ESA’s XMM-Newton has discovered gas streaming away at a quarter of the speed of light from very bright X-ray binaries in two nearby galaxies.
At X-ray wavelengths, the celestial sky is dominated by two types of astronomical objects: supermassive black holes, sitting at the centres of large galaxies and ferociously devouring the material around them, and binary systems, consisting of a stellar remnant – a white dwarf, neutron star or black hole – feeding on gas from a companion star.
In both cases, the gas forms a swirling disc around the compact and very dense central object: friction in the disc causes the gas to heat up and emit light at many wavelengths, with a peak in X-rays.
Not all of the gas is swallowed by the central object though, and some of it might even be pushed away by powerful winds and jets.
But an intermediate class of objects was discovered in the 1980s and is still not well understood. Ten to a hundred times brighter than ordinary X-ray binaries, these sources are nevertheless too faint to be linked to accreting supermassive black holes, and in any case, are usually found far from the centre of their host galaxy.
“We think these ‘ultra-luminous X-ray sources’ are somewhat special binary systems, sucking up gas at a much higher rate than an ordinary X-ray binary,” explains Ciro Pinto from the Institute of Astronomy in Cambridge, UK.
“Some host highly magnetised neutron stars, while others might conceal the long-sought-after intermediate-mass black holes, which have masses around 1000 times the mass of the Sun. But in the majority of cases, the reason for their extreme behaviour is still unclear.”
Ciro is the lead author of a new study, based on observations from ESA’s XMM-Newton, revealing for the first time strong winds gusting at very high speed from two of these exotic objects. The discovery, published in this week’s issue of the journal Nature, confirms that these sources conceal a compact object accreting matter at extraordinarily high rates.
Ciro and his colleagues delved into the XMM-Newton archives and collected several days’ worth of observations of three ultra-luminous X-ray sources, all hosted in nearby galaxies located less than 22 million light-years from our Milky Way.
The data were obtained over several years with the Reflection Grating Spectrometer, a highly sensitive instrument that allowed them to spot very subtle features in the spectrum of the X-rays from the sources.
In all three sources, the scientists were able to identify X-ray emission from gas in the outer portions of the disc surrounding the central compact object, slowly flowing towards it.

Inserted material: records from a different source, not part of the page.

Surrogate-model predictions

ScNi2(111) grown on ZnTiO3(0001); ML-estimated r²SCAN+rVV10 (remark: this method failed a lab check: work of separation); W_sep: 3.78 J/m^2
ZrRh3(100) grown on LaRu2(100); ML-estimated r²SCAN+rVV10; W_sep: 4.24 J/m^2
R-3m Bi(01-12) on R-3m RbPrSe2(10-14); ML-estimated r²SCAN+rVV10 (remark: this method failed a lab check: work of separation); W_sep: 0.48 J/m^2
P42/mnm RuO2(100) on P42/mnm CrO2(110); ML-estimated r²SCAN+rVV10; W_sep: 1.14 J/m^2
Fe3O4(100) grown on MoC(10-10); ML-estimated r²SCAN+rVV10; W_sep: 3.61 J/m^2
La(001) on SiO2(100) (rutile structure); ML-estimated r²SCAN+rVV10 (remark: this method failed a lab check: a work of adhesion's change between two substrates); W_sep: 0.81 J/m^2
P-62m Pd2Ge(10-10) on I4/mmm In(101); ML-estimated r²SCAN+rVV10; W_sep: 2.06 J/m^2
SrRuO3(010) grown on Hf5Te4(110); ML-estimated r²SCAN+rVV10; W_sep: 2.12 J/m^2
P63/mmc Mg(0001) on P6/mmm LaCu2(10-11); ML-estimated r²SCAN+rVV10; W_sep: 1.67 J/m^2
β-MoTe2(001) grown on HfSi2(001); ML-estimated r²SCAN+rVV10; W_sep: 0.63 J/m^2
NbSe2(0001) grown on Ba2NF(0001); ML-estimated r²SCAN+rVV10 (remark: this method failed a lab check: work of separation); W_sep: 0.67 J/m^2
NbB2(10-11) grown on TiH2(101); ML-estimated r²SCAN+rVV10; W_sep: 2.53 J/m^2
Fe(110) grown on CuAl(10-1); ML-estimated r²SCAN+rVV10; W_sep: 3.37 J/m^2
β-Co(111) grown on Tl(10-10); ML-estimated r²SCAN+rVV10; W_sep: 2.04 J/m^2
V2GaC(0001) grown on Ag(110); ML-estimated r²SCAN+rVV10; W_sep: 2.96 J/m^2
ZrB12(111) grown on MnTiO3(0001); ML-estimated r²SCAN+rVV10 (remark: this method failed a lab check: work of separation); W_sep: 1.8 J/m^2
F-43m ZnSe(110) on Pnma SrGd2O4(001); ML-estimated r²SCAN+rVV10; W_sep: 0.59 J/m^2
Ho(10-10) grown on orthorhombic perovskite BaTiO3(100); ML-estimated r²SCAN+rVV10 (remark: this method failed a lab check: work of separation); W_sep: 2.91 J/m^2
Ga2Te5(100) grown on MnTe(10-10); ML-estimated r²SCAN+rVV10; W_sep: 0.51 J/m^2
P4/nmm TaMoN(001) on Pnna GeAsSe(001); ML-estimated r²SCAN+rVV10 (remark: this method failed a lab check: work of separation); W_sep: 0.83 J/m^2
TaN(10-10) (P-6m2) grown on NbIr3(111); ML-estimated r²SCAN+rVV10; W_sep: 2.59 J/m^2
Pm-3m SrTl(100) on I41/amd Sn(100); ML-estimated r²SCAN+rVV10; W_sep: 1.53 J/m^2
W(110) on top of MgF2(110); ML-estimated r²SCAN+rVV10 (remark: this method failed a lab check: a work of adhesion's change between two substrates); W_sep: 0.78 J/m^2
Pnma GdScO3(001) on R-3 CaSnF6(01-12); ML-estimated r²SCAN+rVV10; W_sep: 1.54 J/m^2
Si(111) grown on Ca3GeO(121); ML-estimated r²SCAN+rVV10; W_sep: 1.89 J/m^2
I41/amd Zr9S2(001) on I4/mmm VNi3(001); ML-estimated r²SCAN+rVV10; W_sep: 4.28 J/m^2
BeS(111)B grown on PbI2(0001); ML-estimated r²SCAN+rVV10; W_sep: 0.25 J/m^2
R-3m Bi4Te3(10-14) on R-3m TlBiTe2(0001); ML-estimated r²SCAN+rVV10; W_sep: 0.4 J/m^2
TaRu(110) grown on FeNi3(100); ML-estimated r²SCAN+rVV10; W_sep: 5.17 J/m^2
Y3Ge5(011) grown on FeP2(101); ML-estimated r²SCAN+rVV10 (remark: this method failed a lab check: work of separation); W_sep: 2.36 J/m^2
CaMg2Sb2(10-11) grown on OsSb2(010); ML-estimated r²SCAN+rVV10; W_sep: 0.6 J/m^2
TaP(001) grown on NbP(103); ML-estimated r²SCAN+rVV10; W_sep: 4.87 J/m^2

But two of the three sources – known as NGC 1313 X-1 and NGC 5408 X-1 – also show clear signs of X-rays being absorbed by gas that is streaming away from the central source at an extremely rapid 70 000 km/s – almost a quarter of the speed of light.
“This is the first time we’ve seen winds streaming away from ultra-luminous X-ray sources,” says Ciro.
“And there's more, since the very high speed of these outflows is telling us something about the nature of the compact objects in these sources, which are frantically devouring matter.”
While the hot gas is pulled inwards by the central object’s gravity, it also shines brightly, and the pressure exerted by the radiation pushes it outwards. This is a balancing act: the greater the mass, the faster it draws the surrounding gas. But this also causes the gas to heat up faster, emitting more light and increasing the pressure that blows the gas away.
There is a theoretical limit to how much matter can be accreted by an object of a given mass, called the ‘Eddington luminosity’. It was first calculated for stars by astronomer Arthur Eddington, but it can also be applied to compact objects like black holes and neutron stars.
Eddington’s calculation refers to an ideal case in which both the matter being accreted onto the central object and the radiation being emitted by it do so equally in all directions.
But the sources studied by Ciro and his collaborators are being fed through an accretion disc that is likely being puffed up by internal pressure of the gas flowing at a fast pace towards the central object.
In such a configuration, the material in the disc can shine 10 times or more above the Eddington limit and, as part of the gas eludes the gravitational grasp from the central object, very high-speed winds can arise like the ones observed by XMM-Newton.
“By observing X-ray sources that are radiating beyond the Eddington limit, it is possible to study their accretion process in great detail, investigating by how much the limit can be exceeded and what exactly triggers the outflow of such powerful winds,” says Norbert Schartel, ESA XMM-Newton Project Scientist.
The nature of the compact objects hosted at the core of the sources observed in this study is, however, still uncertain, although the scientists suspect it might be stellar-mass black holes, with masses of several to a few dozen times that of the Sun.
To investigate further, the team is still scrutinising the data archive of XMM-Newton, searching for more sources of this type, and are also planning future observations, in X-rays as well as at optical and radio wavelengths.
“With a broader sample of sources and multi-wavelength observations, we hope to finally uncover the physical nature of these powerful, peculiar objects,” concludes Ciro.